On Friday, 4 March 2016 at 02:09:25 UTC, Era Scarecrow wrote:
On Friday, 4 March 2016 at 01:56:34 UTC, user001 wrote:
Was just wondering why UFCS only works in one direction, that is why functions can be used as if it were part of a struct/class but not the other way around.

int dot;

float value = dot(a, b); // would be same as a.dot(b)
                         // doesn't try to use local "int dot"

Immediately looking at only that part of the code, i have to ask 'how the hell are you calling the int???'. Of course i can tell from your source dot is also a function in the vector.

Considering dot could now shadow the variables or function names, it would quickly QUICKLY become annoying. A hierarchy of how the call is used plus the documentation of what it's obviously doing is a much better approach.

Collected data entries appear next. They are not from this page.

Zn 0.135 10.785 1.05
O 6.152 5.531 1.321
Zn 5.901 1.764 1.419
Zn 2.843 8.355 1.434
O 1.851 9.959 1.445
O 1.268 4.464 1.454
O 5.153 10.954 1.513
In 7.963 10.484 1.581
O 10.861 1.576 2.016
Zn 4.41 6.029 1.969
Zn 3.308 0.053 2.141
Zn 10.155 7.911 2.185
O 7.818 1.409 2.286
O 2.624 1.858 2.45
Zn 5.506 9.134 2.511
O 5.413 3.19 2.6
O 8.885 4.107 2.678
Zn 6.907 4.352 2.7
Ga 9.296 2.347 2.757
O 8.417 7.227 2.784
O 4.194 7.798 2.881
Zn 1.476 5.165 3.193
O 3.457 5.391 3.587
O 7.023 9.941 3.581
Zn 0.982 1.829 3.701
In 3.735 3.193 3.719
O 0.108 6.496 3.66
O 10.239 9.162 3.929
O 3.963 10.582 4.005
In 9.034 5.687 4.112
Zn 5.758 0.207 4.415
O 1.72 3.507 4.409
Zn 8.192 8.653 4.41
O 9.943 1.872 4.497
O 7.085 4.867 4.621
Ga 3.575 7.015 4.613
O 2.168 8.364 4.591
Zn 10.113 10.939 4.723
Ga 0.39 7.944 4.773
O 5.005 2.064 5.044
O 1.26 0.305 5.089
Ga 2.723 10.037 5.171
Zn 6.358 3.353 5.488
O 8.267 7.188 5.664
O 5.025 7.377 5.698
O 10.024 4.949 5.847
Zn 1.021 4.668 5.864
Zn 9.546 3.049 6.091
O 2.36 6.076 6.136
Zn 6.506 6.141 6.062
O 8.878 10.43 6.122
O 5.984 10.84 6.41
Ga 1.181 1.35 6.639
O 0.078 7.938 6.583
O 7.752 2.42 6.747
Zn 4.668 1.326 6.789
Zn 5.297 8.956 6.803
O 0.452 2.993 6.905
O 5.341 4.489 6.877
O 3.269 9.523 6.895
Ga 7.658 0.51 6.954
In 9.446 6.562 7.305
O 2.844 1.143 7.399
Zn 3.691 5.325 7.384
Zn 10.166 9.582 7.354
Zn 1.967 7.702 7.508
O 0.103 0.309 7.708
O 7.601 5.55 7.965
In 6.554 3.692 8.435
O 5.226 2.044 8.532
O 6.195 8.356 8.46
Ga 2.664 10.502 8.497
O 3.426 6.868 8.636
Zn 0.613 3.894 8.692
O 10.654 5.576 8.705
O 9.342 8.413 8.728
O 7.672 0.274 8.767
O 2.57 4.162 8.899
O 1.461 9.135 8.855
Zn 3.312 2.391 9.229
Ga 0.252 0.952 9.435
Zn 4.459 8.324 9.54
Zn 5.752 0.534 9.613
In 6.747 6.515 9.585
O 4.184 10.286 9.651
O 2.05 0.834 9.833
O 10.657 2.612 9.804
In 7.713 9.384 9.845
O 5.337 4.986 10.04
In 10.897 8.959 10.244
In 3.257 5.597 10.346
O 7.35 3.172 10.416
Ga 10.299 5.95 10.444
O 10.118 10.914 10.374
Zn 8.247 1.401 10.452
O 8.46 6.116 10.849
O 0.566 7.157 10.97
O 6.41 8.031 10.972
O 6.917 0.03 11.128
O 4.053 2.189 11.079
O 3.753 7.478 11.28
Zn 5.551 3.45 11.38
O 9.039 8.901 11.497
In 3.371 0.063 11.58
Zn 8.466 4.296 11.632
O 10.496 4.592 11.699
Zn 10.772 2.647 11.759
O 1.637 9.945 12.008
Zn 2.062 8.058 12.1
O 2.492 4.84 12.171
Zn 9.481 10.667 12.243
O 9.094 1.643 12.308
Zn 2.762 2.821 12.422
Ga 5.194 8.027 12.404
Zn 8.226 7.434 12.47
O 4.773 9.808 12.714
O 1.054 1.954 12.977
Zn 0.633 5.464 13.044
Zn 6.439 10.83 13.001
O 5.189 4.071 13.232
O 3.743 1.029 13.486
O 6.492 7.127 13.471
O 8.217 4.14 13.558
O 1.31 7.194 13.66
Zn 1.081 10.904 13.729
O 6.575 1.657 13.845
Ga 8.298 2.318 13.887
Zn 3.559 5.127 13.869
O 9.423 6.703 13.894
O 3.961 7.513 13.884
O 10.227 10.035 13.895
Zn 6.553 5.177 13.954
Zn 10.65 8.141 14.239
O 7.261 9.624 14.329
O 2.961 3.257 14.435
O 10.959 4.335 14.638
Zn 4.035 10.393 14.641
Hf 4.835 2.301 14.711
Hf 1.137 2.734 15.005
O 4.525 8.23 15.009
O 2.214 9.743 14.954
O 9.344 1.572 15.207
Hf 9.3 5.298 15.361
Hf 2.41 7.695 15.409
Hf 8.816 10.389 15.42
Hf 6.662 7.887 15.548
O 1.02 0.882 15.589
O 2.954 5.763 15.634
O 7.291 5.919 15.632
O 4.783 0.745 16.042
O 5.058 3.816 16.095
O 0.532 7.826 16.069
O 8.193 3.795 16.237
O 8.522 8.39 16.181
O 7.572 0.49 16.587
O 10.327 9.991 16.631
O 1.793 3.312 16.846
Hf 1.351 10.319 16.915
O 5.852 9.133 16.96
O 5.438 6.569 17.064
Hf 8.737 2.123 17.249
O 9.784 6.029 17.186
O 2.812 8.725 17.227
Hf 3.339 4.627 17.259
Hf 6.579 4.747 17.395
Hf 10.139 8.029 17.522
Hf 5.858 0.09 17.681
O 1.958 0.739 18.11
O 10.228 3.52 18.091
Hf 4.467 7.934 18.149
O 10.141 1.03 18.308
O 7.239 2.866 18.349
Hf 0.88 2.318 18.546
O 3.007 6.243 18.455
O 4.896 4.263 18.561
O 0.361 9.387 18.655
O 7.654 5.831 18.798
O 8.752 8.662 18.942
O 4.708 9.891 18.94
O 7.464 0.267 19.047
O 5.085 1.489 19.229
O 2.315 3.813 19.222
Hf 9.53 5.114 19.225
O 0.284 6.857 19.341
Hf 9.331 10.607 19.595
O 5.59 7.457 19.838
Hf 4.178 3.219 20.131
Hf 1.818 5.675 20.154
Hf 7.185 1.979 20.337
Hf 7.635 7.671 20.295
O 8.63 3.63 20.405
Hf 1.051 8.772 20.409
O 0.612 1.994 20.538
O 2.38 10.307 20.595
Hf 4.341 10.954 20.558
O 10.924 4.671 20.749
O 2.678 7.552 20.773
O 8.963 1.123 20.859
O 8.965 6.401 20.958
O 5.884 3.399 21.139
O 10.85 10.331 21.066
O 3.323 1.647 21.196
O 3.535 4.954 21.244
O 8.329 9.509 21.301
O 6.135 0.509 21.444
Hf 9.993 2.733 21.591
Hf 4.677 7.364 21.689
Hf 1.567 0.718 21.867
O 4.703 9.428 21.89
O 10.944 7.958 22.076
O 6.697 7.968 22.164
O 1.371 5.881 22.361
Hf 10.187 5.892 22.506
O 5.746 5.87 22.646
O 7.833 2.518 22.688
Hf 6.587 10.021 22.712
O 1.688 3.177 22.94
Hf 9.881 9.843 22.869
O 10.816 1.134 22.961
Hf 6.522 4.053 22.998
O 1.574 9.708 23.023
O 10.276 3.93 23.215
Hf 2.9 4.606 23.174
O 3.577 7.279 23.392
Hf 1.55 7.683 23.446
O 8.259 5.468 23.465
O 4.598 3.459 23.642
O 8.27 10.86 23.572
O 2.361 0.95 23.798
O 8.84 8.235 23.783
Hf 7.095 7.067 24.103
O 5.715 0.583 24.244
Hf 0.503 2.442 24.506
O 10.957 6.716 24.488
O 6.063 8.883 24.502
Hf 7.737 1.48 24.658
O 10.747 9.681 24.776
Hf 4.051 1.85 24.861
Zn 9.113 4.116 24.913
O 2.445 5.657 24.863
O 7.157 3.55 24.985
Hf 1.819 10.405 25.021
O 9.518 2.081 25.126
O 5.587 6.099 25.258
O 2.126 8.386 25.275
Hf 3.892 7.133 25.479
O 2.377 2.903 25.564
O 10.967 4.095 25.737
Hf 9.841 8.086 25.651
O 3.652 0.001 25.768
O 8.176 6.997 25.915
O 0.808 0.881 26.054
Hf 5.547 10.159 26.069
O 7.267 0.363 26.32
Zn 5.881 4.38 26.273
O 5.077 2.585 26.387
Hf 1.068 5.636 26.395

Not to mention we've been using . and -> and * so long for accessing/de-referencing members that are attached so long that changing it is probably not an option.

You can say the same thing about how it is currently implemented.

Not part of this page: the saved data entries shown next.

Relaxed surfaces of CeRhSi2 (Cmcm)

Miller indices refer to the conventional cell with roughly a = 4.2 Å, b = 16.9 Å, c = 4.2 Å. A slab's termination, or an adsorbate's site, needn't be the most stable one. Unless it was free, the lattice is the bulk crystal's, which may come from another functional.

A (001) slab (24 Ce, 24 Rh and 48 Si atoms), relaxed in RPBE:
96
Lattice="8.715 0 0 -4.1128 16.4217 0 0 0 26.0597" pbc="T T F"
Rh 5.3 1.331 7.698
Rh 4.272 5.437 7.698
Rh 3.243 9.542 7.698
Rh 2.215 13.648 7.698
Si 3.659 3.102 7.751
Si 2.631 7.207 7.751
Si 1.603 11.313 7.751
Si 0.575 15.418 7.751
Ce 1.704 0.43 7.916
Si 7.647 1.918 7.932
Ce 0.675 4.536 7.916
Si 6.619 6.024 7.933
Ce -0.353 8.641 7.916
Si 5.59 10.129 7.932
Ce -1.381 12.746 7.916
Si 4.562 14.235 7.933
Si 4.148 1.043 9.771
Rh 2.431 2.794 9.833
Si 3.12 5.148 9.771
Rh 1.403 6.9 9.833
Si 2.092 9.254 9.771
Rh 0.374 11.005 9.833
Si 1.064 13.359 9.771
Rh -0.654 15.11 9.833
Ce 5.965 3.679 9.885
Ce 4.937 7.785 9.886
Ce 3.909 11.89 9.885
Ce 2.88 15.995 9.886
Si 0.103 2.212 9.97
Si -0.925 6.317 9.97
Si -1.953 10.422 9.97
Si -2.981 14.528 9.97
Rh 5.247 1.318 11.917
Rh 4.219 5.424 11.916
Rh 3.191 9.529 11.917
Rh 2.163 13.635 11.916
Ce 1.772 0.448 11.995
Si 7.564 1.899 12.011
Si 3.572 3.08 11.988
Ce 0.744 4.553 11.995
Si 6.536 6.004 12.011
Si 2.544 7.185 11.989
Ce -0.284 8.659 11.995
Si 5.508 10.109 12.011
Si 1.516 11.291 11.988
Ce -1.312 12.764 11.995
Si 4.479 14.215 12.011
Si 0.488 15.396 11.989
Si 0.122 2.217 14.048
Si -0.906 6.322 14.048
Si -1.934 10.428 14.048
Si -2.963 14.533 14.048
Si 4.114 1.035 14.071
Rh 2.438 2.797 14.143
Ce 5.914 3.667 14.065
Si 3.086 5.141 14.071
Rh 1.41 6.903 14.143
Ce 4.885 7.773 14.065
Si 2.057 9.246 14.071
Rh 0.382 11.008 14.143
Ce 3.857 11.878 14.065
Si 1.029 13.351 14.071
Rh -0.646 15.113 14.143
Ce 2.829 15.984 14.065
Si 7.583 1.904 16.089
Si 6.555 6.009 16.09
Si 5.526 10.115 16.089
Si 4.498 14.22 16.09
Ce 1.721 0.436 16.174
Rh 5.255 1.321 16.226
Ce 0.693 4.542 16.174
Rh 4.227 5.427 16.226
Ce -0.335 8.647 16.174
Rh 3.199 9.532 16.226
Ce -1.364 12.753 16.174
Rh 2.171 13.637 16.226
Si 3.538 3.073 16.288
Si 2.51 7.178 16.288
Si 1.481 11.284 16.288
Si 0.453 15.389 16.288
Si 0.039 2.197 18.127
Ce 5.982 3.685 18.144
Si -0.989 6.302 18.127
Ce 4.954 7.791 18.144
Si -2.017 10.408 18.127
Ce 3.926 11.896 18.144
Si -3.045 14.513 18.127
Ce 2.898 16.002 18.144
Si 4.027 1.014 18.309
Si 2.999 5.119 18.309
Si 1.97 9.225 18.309
Si 0.942 13.33 18.309
Rh 2.386 2.784 18.362
Rh 1.358 6.89 18.362
Rh 0.33 10.995 18.362
Rh -0.698 15.1 18.362

A (001) slab with CO added as an adsorbate (1 C, 24 Ce, 1 O, 24 Rh and 48 Si atoms, net moment 0.1 μB), relaxed in RPBE with the first 48 atoms held:
98
Lattice="8.715 0 0 -4.1128 16.4217 0 0 0 26.0597" pbc="T T F"
Rh 5.3 1.331 6.448
Rh 4.272 5.437 6.448
Rh 3.243 9.542 6.448
Rh 2.215 13.648 6.448
Si 3.659 3.102 6.501
Si 2.631 7.207 6.501
Si 1.603 11.313 6.501
Si 0.575 15.418 6.501
Ce 1.704 0.43 6.666
Si 7.647 1.918 6.682
Ce 0.675 4.536 6.666
Si 6.619 6.024 6.683
Ce -0.353 8.641 6.666
Si 5.59 10.129 6.682
Ce -1.381 12.746 6.666
Si 4.562 14.235 6.683
Si 4.148 1.043 8.521
Si 3.12 5.148 8.521
Si 2.092 9.254 8.521
Si 1.064 13.359 8.521
Rh 2.431 2.794 8.583
Ce 5.965 3.679 8.635
Rh 1.403 6.9 8.583
Ce 4.937 7.785 8.636
Rh 0.374 11.005 8.583
Ce 3.909 11.89 8.635
Rh -0.654 15.11 8.583
Ce 2.88 15.995 8.636
Si 0.103 2.212 8.72
Si -0.925 6.317 8.72
Si -1.953 10.422 8.72
Si -2.981 14.528 8.72
Ce 1.772 0.448 10.745
Rh 5.247 1.318 10.667
Si 3.572 3.08 10.738
Ce 0.744 4.553 10.745
Rh 4.219 5.424 10.666
Si 2.544 7.185 10.739
Ce -0.284 8.659 10.745
Rh 3.191 9.529 10.667
Si 1.516 11.291 10.738
Ce -1.312 12.764 10.745
Rh 2.163 13.635 10.666
Si 0.488 15.396 10.739
Si 7.564 1.899 10.761
Si 6.536 6.004 10.761
Si 5.508 10.109 10.761
Si 4.479 14.215 10.761
Si 4.116 1.034 12.824
Si 0.127 2.217 12.795
Ce 5.915 3.668 12.817
Si 3.091 5.144 12.826
Si -0.904 6.328 12.797
Ce 4.893 7.777 12.819
Si 2.064 9.245 12.83
Si -1.932 10.427 12.791
Ce 3.856 11.873 12.825
Si 1.032 13.354 12.827
Si -2.963 14.531 12.798
Ce 2.832 15.983 12.816
Rh 2.443 2.799 12.894
Rh 1.412 6.906 12.889
Rh 0.392 11.009 12.886
Rh -0.647 15.11 12.887
Si 7.589 1.906 14.835
Si 6.568 6.007 14.839
Si 5.552 10.114 14.84
Si 4.502 14.233 14.842
Ce 1.723 0.441 14.921
Ce 0.699 4.538 14.917
Ce -0.327 8.662 14.921
Ce -1.352 12.743 14.919
Rh 5.265 1.326 14.977
Si 3.546 3.075 15.043
Rh 4.242 5.429 14.982
Si 2.523 7.172 15.022
Rh 3.217 9.536 14.98
Si 1.479 11.279 15.046
Rh 2.177 13.636 14.978
Si 0.457 15.398 15.022
Si 0.036 2.205 16.876
Ce 5.999 3.687 16.895
Si -0.973 6.316 16.871
Ce 4.965 7.79 16.894
Si -1.993 10.423 16.889
Ce 3.929 11.891 16.896
Si -3.03 14.492 16.875
Ce 2.9 16.012 16.89
Si 1.981 9.167 17.023
Si 0.917 13.388 17.023
Si 4.043 1.05 17.067
Rh 2.382 2.782 17.117
Si 3.027 5.095 17.064
Rh 1.376 6.848 17.101
Rh -0.709 15.149 17.101
Rh 0.376 11.006 17.3
C 0.325 11.002 19.198
O 0.332 11.01 20.362

A (001) slab with CO added as an adsorbate (1 C, 24 Ce, 1 O, 24 Rh and 48 Si atoms, net moment 0.1 μB), relaxed in RPBE with the first 48 atoms held:
98
Lattice="8.715 0 0 -4.1128 16.4217 0 0 0 26.0597" pbc="T T F"
Rh 5.3 1.331 6.448
Rh 4.272 5.437 6.448
Rh 3.243 9.542 6.448
Rh 2.215 13.648 6.448
Si 3.659 3.102 6.501
Si 2.631 7.207 6.501
Si 1.603 11.313 6.501
Si 0.575 15.418 6.501
Ce 1.704 0.43 6.666
Si 7.647 1.918 6.682
Ce 0.675 4.536 6.666
Si 6.619 6.024 6.683
Ce -0.353 8.641 6.666
Si 5.59 10.129 6.682
Ce -1.381 12.746 6.666
Si 4.562 14.235 6.683
Si 4.148 1.043 8.521
Si 3.12 5.148 8.521
Si 2.092 9.254 8.521
Si 1.064 13.359 8.521
Rh 2.431 2.794 8.583
Ce 5.965 3.679 8.635
Rh 1.403 6.9 8.583
Ce 4.937 7.785 8.636
Rh 0.374 11.005 8.583
Ce 3.909 11.89 8.635
Rh -0.654 15.11 8.583
Ce 2.88 15.995 8.636
Si 0.103 2.212 8.72
Si -0.925 6.317 8.72
Si -1.953 10.422 8.72
Si -2.981 14.528 8.72
Ce 1.772 0.448 10.745
Rh 5.247 1.318 10.667
Si 3.572 3.08 10.738
Ce 0.744 4.553 10.745
Rh 4.219 5.424 10.666
Si 2.544 7.185 10.739
Ce -0.284 8.659 10.745
Rh 3.191 9.529 10.667
Si 1.516 11.291 10.738
Ce -1.312 12.764 10.745
Rh 2.163 13.635 10.666
Si 0.488 15.396 10.739
Si 7.564 1.899 10.761
Si 6.536 6.004 10.761
Si 5.508 10.109 10.761
Si 4.479 14.215 10.761
Si 4.117 1.042 12.822
Si 0.127 2.219 12.794
Ce 5.923 3.676 12.822
Si 3.099 5.149 12.835
Si -0.912 6.322 12.797
Ce 4.894 7.769 12.824
Si 2.066 9.242 12.827
Si -1.941 10.432 12.8
Ce 3.858 11.876 12.813
Si 1.03 13.343 12.821
Si -2.956 14.537 12.795
Ce 2.829 15.984 12.815
Rh 2.44 2.807 12.888
Rh 1.414 6.901 12.887
Rh 0.38 10.997 12.887
Rh -0.638 15.115 12.894
Si 7.598 1.896 14.834
Si 5.517 10.124 14.843
Si 4.502 14.227 14.829
Ce 1.733 0.435 14.914
Ce 0.693 4.559 14.92
Si 6.589 6.013 14.872
Ce -0.334 8.638 14.92
Ce -1.363 12.762 14.921
Rh 5.274 1.321 14.974
Si 3.556 3.062 15.013
Rh 4.249 5.429 14.995
Si 2.538 7.183 15.02
Rh 3.192 9.538 14.985
Si 1.476 11.308 15.018
Rh 2.18 13.65 14.971
Si 0.458 15.393 15.053
Si 0.045 2.217 16.871
Ce 6.006 3.667 16.896
Si -0.908 6.333 16.896
Si -2.024 10.379 16.877
Ce 3.922 11.924 16.89
Si -3.061 14.517 16.876
Ce 2.924 16.007 16.901
Si 2.988 4.935 16.973
Ce 4.952 7.777 16.963
Si 1.862 9.386 16.968
Si 4.102 0.946 17.074
Rh 2.408 2.644 17.09
Rh 0.264 11.124 17.095
Si 0.978 13.417 17.077
Rh -0.72 15.092 17.13
Rh 1.531 6.938 17.268
C 2.623 7.215 18.777
O 3.567 7.453 19.467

        int[] arr = [ 0, 1, 2, 3 ];
        
        static map(alias F)(int[])
        {
        }
        
writeln(arr.map!(a => a * 2)); // what does this mean array doesnt have a map function, does it use the local map function or the global one?

MAYBE if you were starting a language from scratch, but in this case i would firmly say no, this is ugly and confusing.

Well it could possibly be happening with C++17 so it's not that big of stretch to add it to an existing language, especially if that language already has it half implemented.